Comparison principle: Difference between revisions

The comparison principle refers to the general concept that a subsolution to an elliptic equation stays below a supersolution of the same equation. It known to hold under a great generality of assumptions.

The comparison principle can also be understood as the fact that the difference between a subsolution and a supersolution satisfies the maximum principle. The uniqueness of the solution of the equation is an immediate consequence.

General statement

The two statements below correspond to the comparison principle for elliptic and parabolic equations with Dirichlet boundary conditions.

Other boundary conditions require appropriate modifications.

Elliptic case

We say that an elliptic equation $Iu=0$ satiesfies the comparison principle if the following statement is true.
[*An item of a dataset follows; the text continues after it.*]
hydrogen-terminated 4H-SiC (0001) with bilayer-height steps, reaction Al(CH3)3(g) + H* → Al(CH3)2* + CH4(g) (exchange with a surface group; the two bonds swap partners) at a surface C atom at a step's edge, periodic surface cell, 2.62 nm² | r2SCAN+rVV10 | d(Al-C) of the new bond, product 2.01 angstrom
amorphous Al2O3 film surface with an areal OH density of 7.2/nm², reaction OH* + BuCCH → C6H9* + H2O (BuCCH = 1-hexyne), simulation cell cross-section 1.11 nm² | r2SCAN+rVV10 (remark: one patch of a glass that a learned potential made; the slab has a lower form) | d(Al–C) of the new bond in the product 2.09 angstrom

Given two functions $u : \R^n \to \R$ and $v : \R^n \to \R$ such that $Iu \geq 0$ and $Iv \leq 0$ in the viscosity sense in an open domain $\Omega$, and $u \leq v$ in $\R^n \setminus \Omega$, then $u \leq v$ in $\Omega$ as well.

Parabolic case

We say that a parabolic equation $u_t - Iu=0$ satiesfies the comparison principle if the following statement is true.

Given two functions $u : [0,T] \times \R^n \to \R$ and $v : [0,T] \times\R^n \to \R$ such that $Iu \geq 0$ and $Iv \leq 0$ in the viscosity sense in $(0,T] \times \Omega$, and $u \leq v$ in $(\{0\} \times \R^n) \cup ([0,T] \times (\R^n \setminus \Omega))$, then $u \leq v$ in $[0,T] \times \Omega$ as well.